Author: Noor NugaliWed, 2017-12-20 03:00ID: 1513722340950397000
RIYADH: Saudi Arabia plans the highest level of government spending in its history next year when expenditure will hit more than SR1.1 trillion ($293 billion), according to Tuesday’s budget statement.
Crown Prince Mohammed bin Salman said that improving the standard of living for citizens is central to the efforts exerted by the Kingdom’s government to diversify the economy.
The expenditure will come from three main sources, with SR978 billion from the central budget, SR50 billion from funds such as the National Development Fund, along with capital and investment expenditure from the Public Investment Fund (PIF).
The crown prince pointed out that the budget includes provisions for more housing, with the economic reform under the Vision 2030 program having achieved tangible benefits, with 50 percent of this year’s budget funded by non-oil sources.
“These developments are tangible evidence of the progress made in this framework and also affirm the need to continue pursuing financial sustainability and economic diversification in order to reduce our dependence on one key source of income,” the crown prince said.
Speakers at a press conference about the budget held on Tuesday included Finance Minister Mohammed Al-Jadaan, Minister of Economy and Planning Mohammed Al-Tuwaijri, and SAMA Gov.
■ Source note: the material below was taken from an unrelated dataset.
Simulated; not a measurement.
{"material": "amorphous Ga₀.₈Hf₀.₂O₁.₆ on 4H-SiC", "family": "amorphous insulators on GaN and silicon carbide", "design": {"channel": "4H-SiC", "host": "Ga", "guest": "Hf", "share": 0.2, "nitrogen": 0}, "what": "one cell of amorphous Ga₀.₈Hf₀.₂O₁.₆", "formula": "Ga36Hf9O72", "method": "Quenched from the melt with the learned potential PET-MAD, which also gave the vibrations, and relaxed with its cell in r²SCAN (our DFT code). The gap with vibrations is from one snapshot, so its difference from the gap at rest is noisy. A gap is at Γ. It passes over one filled level for every 20 anions, and up to as many empty ones that are spread over fewer than ten atoms. The optical permittivity is from r²SCAN in VASP.", "check_against_measurements": {"summary": "Barriers for holes were compared with 18 photoemission values from three groups, mostly of simple oxides on GaN. A change of insulator within one group's values was 0.63 eV off, against 1.03 eV for predicting no change, but among the metal oxides alone it was hardly better than predicting no change. Barriers for electrons failed the same check (1.6 eV off, no better than no change), and oxynitrides, the interface's own dipole and the other properties are unchecked.", "properties": {"barrier for holes": {"bar": "missed, with an error in a change of 0.63 eV, where 0.5 was allowed and predicting no change gives 1.03", "least_change_taken_as_resolved": "0.65 eV"}}, "failed": {"barrier for electrons": "an error in a change of 1.63 eV, against a bar of 0.50 and 1.60 for predicting no change"}}, "known_limit": "Against 12 measured cases on GaN and SiC, ten of this method's conduction edges were within about 0.8 eV, as often high as low. MgO's was about 3 eV too low, and that of an oxide of Al and Ti 1.5 eV too high. So a change in the barrier for electrons between insulators was no better than predicting none.", "caveats": ["By our own rule, a cell is partly crystallised if its cations' strongest Bragg peak is over half a perfect crystal's. Glassy ones have 0.15 to 0.4 of it, and some lie between.", "The hybrid's gaps of these glasses can miss those of real films by about 2 eV either way. Silica's is 9.9 eV against a measured 8.9 (Afanas'ev and Stesmans, 2000), and MgO's barriers on GaN are 2.3 eV for holes and 0.1 for electrons, against a measured 1.2 and 2.8 (Supardan and colleagues, 2019)."], "quench_ps": 14.7, "partly_crystallised": false, "density_g_cm3": 5.714, "optical_permittivity_zz": 3.428, "gap_ev": {"r2scan": 3.115, "hse06": 4.252, "dielectric_dependent_pbe0": 5.409, "dielectric_dependent_pbe0_with_vibrations": 5.258}, "cations": {"Ga": {"anions_around": 4.5, "median_bond_angstrom": 1.887}, "Hf": {"anions_around": 5.778, "median_bond_angstrom": 2.077}}, "largest_force_left_ev_angstrom": 0.041, "structure_from_learned_potential": {"lattice_angstrom": [[11.543, 0.0, 0.0], [0.0, 11.543, 0.0], [0.0, 0.0, 11.543]], "sites_fractional": [["O", 0.5975, 0.3752, 0.3625], ["Ga", 0.3523, 0.8769, 0.2364], ["O", 0.003, 0.4961, 0.6297], ["O", 0.2897, 0.1588, 0.5866], ["Ga", 0.182, 0.7996, 0.9092], ["O", 0.1953, 0.5283, 0.2222], ["Hf", 0.1787, 0.0847, 0.2198], ["Hf", 0.1712, 0.0318, 0.631], ["Ga", 0.6486, 0.1981, 0.7377], ["O", 0.9158, 0.2116, 0.4801], ["O", 0.0109, 0.5593, 0.3789], ["Ga", 0.7247, 0.4697, 0.8252], ["O", 0.6286, 0.8268, 0.543], ["Ga", 0.0453, 0.4779, 0.2432], ["O", 0.4124, 0.2159, 0.4056], ["O", 0.843, 0.3993, 0.9024], ["Ga", 0.7905, 0.2736, 0.5545], ["Ga", 0.2099, 0.8693, 0.4274], ["O", 0.2367, 0.8829, 0.5903], ["Hf", 0.5424, 0.5106, 0.0572], ["O", 0.3822, 0.8754, 0.3968], ["O", 0.944, 0.2514, 0.0149], ["O", 0.8107, 0.9406, 0.5271], ["O", 0.0073, 0.3509, 0.3284], ["O", 0.2425, 0.5463, 0.6378], ["Ga", 0.2249, 0.7116, 0.6282], ["O", 0.3174, 0.7125, 0.2195], ["O", 0.7305, 0.8539, 0.9498], ["Ga", 0.4848, 0.7794, 0.4791], ["O", 0.6297, 0.6705, 0.1011], ["O", 0.6828, 0.023, 0.7512], ["Ga", 0.7282, 0.0337, 0.2395], ["O", 0.9971, 0.0323, 0.6546], ["O", 0.0419, 0.8874, 0.4408], ["O", 0.3592, 0.0481, 0.1959], ["O", 0.1961, 0.9193, 0.2733], ["O", 0.585, 0.5485, 0.518], ["Ga", 0.453, 0.1559, 0.2641], ["Ga", 0.2342, 0.2336, 0.4498], ["O", 0.4773, 0.8554, 0.1376], ["O", 0.6702, 0.1947, 0.9135], ["Hf", 0.7209, 0.021, 0.9303], ["Ga", 0.5284, 0.53, 0.3619], ["Ga", 0.1463, 0.4203, 0.6711], ["O", 0.821, 0.42, 0.5015], ["Ga", 0.6494, 0.7247, 0.9493], ["Ga", 0.6451, 0.3021, 0.2252], ["Hf", 0.933, 0.6453, 0.7057], ["O", 0.7719, 0.5653, 0.7117], ["O", 0.2231, 0.2274, 0.2918], ["O", 0.8503, 0.8279, 0.7385], ["O", 0.8602, 0.7697, 0.3416], ["Ga", 0.9141, 0.2217, 0.3108], ["O", 0.6173, 0.1411, 0.2776], ["O", 0.5078, 0.7824, 0.8844], ["Ga", 0.2269, 0.0585, 0.9385], ["Ga", 0.4034, 0.6627, 0.8428], ["O", 0.1836, 0.7081, 0.4351], ["O", 0.4824, 0.5129, 0.2095], ["O", 0.1158, 0.0655, 0.0482], ["O", 0.4381, 0.3732, 0.6003], ["Ga", 0.7367, 0.5487, 0.5543], ["Ga", 0.335, 0.2062, 0.7267], ["O", 0.2359, 0.0914, 0.7855], ["Ga", 0.7422, 0.8343, 0.4194], ["Ga", 0.4032, 0.5401, 0.5847], ["O", 0.8455, 0.6695, 0.5417], ["O", 0.8134, 0.2352, 0.7096], ["O", 0.5025, 0.2562, 0.1403], ["O", 0.807, 0.2858, 0.2117], ["Hf", 0.9279, 0.2568, 0.8375], ["O", 0.3911, 0.7064, 0.5823], ["Hf", 0.9855, 0.7179, 0.4456], ["O", 0.375, 0.5282, 0.4204], ["Ga", 0.994, 0.4235, 0.4787], ["Ga", 0.4723, 0.3959, 0.7641], ["O", 0.539, 0.0279, 0.9766], ["O", 0.0695, 0.3175, 0.7765], ["O", 0.8433, 0.0654, 0.3399], ["O", 0.2949, 0.9131, 0.9682], ["O", 0.8991, 0.0651, 0.8847], ["Ga", 0.453, 0.8948, 0.9858], ["O", 0.4552, 0.3826, 0.9424], ["Ga", 0.7267, 0.9013, 0.6567], ["Ga", 0.5892, 0.7707, 0.2144], ["O", 0.9863, 0.6103, 0.8616], ["Ga", 0.843, 0.3727, 0.0712], ["O", 0.4818, 0.1993, 0.7847], ["Ga", 0.2693, 0.6125, 0.0983], ["O", 0.6659, 0.8938, 0.2858], ["O", 0.6403, 0.2172, 0.5667], ["O", 0.129, 0.0884, 0.465], ["O", 0.4593, 0.5536, 0.746], ["Ga", 0.2856, 0.355, 0.9389], ["O", 0.0088, 0.1273, 0.22], ["O", 0.6406, 0.5717, 0.9117], ["Ga", 0.5234, 0.2963, 0.4866], ["O", 0.1433, 0.3486, 0.5232], ["O", 0.0588, 0.7298, 0.6225], ["O", 0.6804, 0.4044, 0.0911], ["O", 0.0938, 0.9097, 0.8426], ["Hf", 0.9495, 0.0307, 0.4747], ["O", 0.6288, 0.3662, 0.7571], ["O", 0.9637, 0.4887, 0.1038], ["Ga", 0.9526, 0.1028, 0.0692], ["O", 0.5563, 0.6989, 0.3523], ["O", 0.3943, 0.6065, 0.9962], ["Ga", 0.9522, 0.9435, 0.7844], ["O", 0.195, 0.4665, 0.9972], ["O", 0.1465, 0.6909, 0.0226], ["O", 0.3172, 0.1968, 0.9744], ["Ga", 0.2694, 0.6138, 0.34], ["O", 0.799, 0.0457, 0.0935], ["Hf", 0.5042, 0.2038, 0.9747], ["Ga", 0.0575, 0.5526, 0.9846], ["O", 0.2662, 0.7281, 0.7945], ["O", 0.2962, 0.3544, 0.7769]]}, "structure_after_r2scan": {"lattice_angstrom": [[11.342, 0.062, 0.018], [0.062, 11.592, -0.115], [0.018, -0.115, 11.646]], "sites_fractional": [["O", 0.5969, 0.3757, 0.3613], ["Ga", 0.3521, 0.8753, 0.2348], ["O", 0.0068, 0.4959, 0.6328], ["O", 0.293, 0.1618, 0.5875], ["Ga", 0.1789, 0.7964, 0.9135], ["O", 0.1949, 0.5277, 0.2201], ["Hf", 0.1768, 0.0823, 0.2251], ["Hf", 0.1757, 0.0339, 0.6204], ["Ga", 0.6496, 0.1969, 0.7377], ["O", 0.9203, 0.2121, 0.4816], ["O", 0.0116, 0.5572, 0.3821], ["Ga", 0.7269, 0.4687, 0.8252], ["O", 0.6258, 0.8302, 0.5436], ["Ga", 0.0441, 0.476, 0.245], ["O", 0.4142, 0.2167, 0.4072], ["O", 0.8465, 0.4001, 0.904], ["Ga", 0.7942, 0.2753, 0.5592], ["Ga", 0.2084, 0.8665, 0.4235], ["O", 0.2368, 0.8819, 0.5861], ["Hf", 0.5426, 0.5126, 0.0554], ["O", 0.3815, 0.8736, 0.3945], ["O", 0.9436, 0.2504, 0.0174], ["O", 0.8109, 0.9401, 0.5254], ["O", 0.0096, 0.3505, 0.3296], ["O", 0.2455, 0.5468, 0.6374], ["Ga", 0.2268, 0.7116, 0.6295], ["O", 0.3191, 0.7105, 0.2192], ["O", 0.7312, 0.8554, 0.9472], ["Ga", 0.4828, 0.7802, 0.4791], ["O", 0.636, 0.6703, 0.1015], ["O", 0.6828, 0.0243, 0.7503], ["Ga", 0.7245, 0.0348, 0.2382], ["O", 0.0005, 0.0306, 0.651], ["O", 0.0386, 0.8858, 0.4379], ["O", 0.3582, 0.045, 0.1956], ["O", 0.1933, 0.9151, 0.2706], ["O", 0.5855, 0.5521, 0.5171], ["Ga", 0.4434, 0.1628, 0.2597], ["Ga", 0.2422, 0.2347, 0.4484], ["O", 0.4793, 0.853, 0.1365], ["O", 0.6701, 0.1947, 0.9138], ["Hf", 0.7212, 0.0215, 0.9291], ["Ga", 0.5317, 0.5314, 0.3611], ["Ga", 0.152, 0.4191, 0.6719], ["O", 0.8232, 0.4196, 0.5052], ["Ga", 0.6535, 0.7246, 0.952], ["Ga", 0.6404, 0.3027, 0.2217], ["Hf", 0.9345, 0.6455, 0.7083], ["O", 0.7718, 0.5649, 0.7143], ["O", 0.2297, 0.2265, 0.29], ["O", 0.8525, 0.8309, 0.7365], ["O", 0.8545, 0.7596, 0.3453], ["Ga", 0.9106, 0.225, 0.3149], ["O", 0.6114, 0.144, 0.2692], ["O", 0.509, 0.7808, 0.8876], ["Ga", 0.2171, 0.0501, 0.9329], ["Ga", 0.4044, 0.6624, 0.844], ["O", 0.1827, 0.7071, 0.4321], ["O", 0.4882, 0.5172, 0.2091], ["O", 0.116, 0.0674, 0.053], ["O", 0.4422, 0.3775, 0.5981], ["Ga", 0.7379, 0.5495, 0.558], ["Ga", 0.3317, 0.201, 0.7323], ["O", 0.2334, 0.0833, 0.781], ["Ga", 0.7371, 0.8356, 0.4182], ["Ga", 0.4085, 0.5417, 0.5838], ["O", 0.8463, 0.669, 0.5474], ["O", 0.8169, 0.2345, 0.7112], ["O", 0.4916, 0.2608, 0.1385], ["O", 0.806, 0.2902, 0.2145], ["Hf", 0.9302, 0.2555, 0.8399], ["O", 0.3928, 0.7071, 0.5834], ["Hf", 0.9847, 0.7166, 0.4481], ["O", 0.3767, 0.5297, 0.4195], ["Ga", 0.9985, 0.4239, 0.4803], ["Ga", 0.4706, 0.3964, 0.7619], ["O", 0.5369, 0.0292, 0.9769], ["O", 0.0723, 0.3146, 0.7758], ["O", 0.8363, 0.0694, 0.3427], ["O", 0.2931, 0.9102, 0.9702], ["O", 0.8991, 0.0681, 0.881], ["Ga", 0.4535, 0.8955, 0.9879], ["O", 0.4528, 0.3829, 0.9412], ["Ga", 0.7272, 0.902, 0.6549], ["Ga", 0.5914, 0.769, 0.2154], ["O", 0.9838, 0.6145, 0.8647], ["Ga", 0.8423, 0.372, 0.0726], ["O", 0.4827, 0.198, 0.7836], ["Ga", 0.2667, 0.6127, 0.0983], ["O", 0.6658, 0.8954, 0.285], ["O", 0.6431, 0.2172, 0.5664], ["O", 0.1345, 0.0849, 0.4548], ["O", 0.4625, 0.5539, 0.7463], ["Ga", 0.2816, 0.3539, 0.9362], ["O", 0.0052, 0.1276, 0.2246], ["O", 0.6432, 0.5713, 0.9142], ["Ga", 0.5271, 0.2975, 0.4859], ["O", 0.1474, 0.3475, 0.5236], ["O", 0.0599, 0.7304, 0.6241], ["O", 0.6771, 0.3988, 0.0874], ["O", 0.0903, 0.913, 0.8585], ["Hf", 0.9476, 0.0312, 0.4719], ["O", 0.63, 0.3646, 0.7582], ["O", 0.9602, 0.4896, 0.1074], ["Ga", 0.952, 0.1048, 0.0736], ["O", 0.561, 0.7006, 0.3532], ["O", 0.3929, 0.6074, 0.9957], ["Ga", 0.9556, 0.9462, 0.7816], ["O", 0.1903, 0.4669, 0.9945], ["O", 0.142, 0.6914, 0.0259], ["O", 0.3122, 0.1948, 0.9634], ["Ga", 0.271, 0.6124, 0.3369], ["O", 0.7978, 0.0465, 0.0931], ["Hf", 0.5011, 0.2051, 0.9737], ["Ga", 0.0508, 0.5541, 0.9871], ["O", 0.2643, 0.7278, 0.7962], ["O", 0.2966, 0.3543, 0.7744]]}, "run_times": ["r²SCAN and HSE06 on the channel's crystal in our DFT code (8 atoms): 8 s on 16 vCPUs (Intel Xeon).", "melt, quench and vibrations of the glass with PET-MAD, 6 runs (117 atoms): 2,492 to 3,789 s each on 4 vCPUs (AMD EPYC).", "r²SCAN relaxation of the glass in our DFT code, 6 runs (117 atoms): 137 to 521 s each on 16 vCPUs (AMD EPYC, Intel Xeon).", "levels of the glass in our DFT code, once with HSE06 and twice with dielectric-dependent PBE0, 6 runs (117 atoms): 489 to 868 s each on 16 vCPUs (AMD EPYC).", "melt and quench of the insulator on the channel with PET-MAD, 10 runs (284 atoms): 675 to 10,077 s each on 16 vCPUs (AMD EPYC, Intel Xeon).", "r²SCAN relaxation of the stack in our DFT code, 10 runs (380 atoms): 184 to 358 s each on 16 vCPUs (AMD EPYC, Intel Xeon)."]}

Ahmed Al-Kholifey.
The speakers also stressed how Saudi citizens are at the heart of efforts to build a strong economy.
The finance minister said he expects the budget for the Citizens Account scheme — a plan to compensate the less well-off for the forecast higher cost of living — to be in the range of SR32 billion during 2018.
The minister said that “unprecedented growth” in non-oil revenues saw income from this sector hit SR256 billion this year.
The SAMA governor said that the Kingdom’s exchange-rate policy “will not change, and there is no intention” for it to do so.
Minister of Economy and Planning Mohammed Al-Tuwaijri said: “We expect to see an economic recovery in 2018 and overall improvement in the balance of payments.”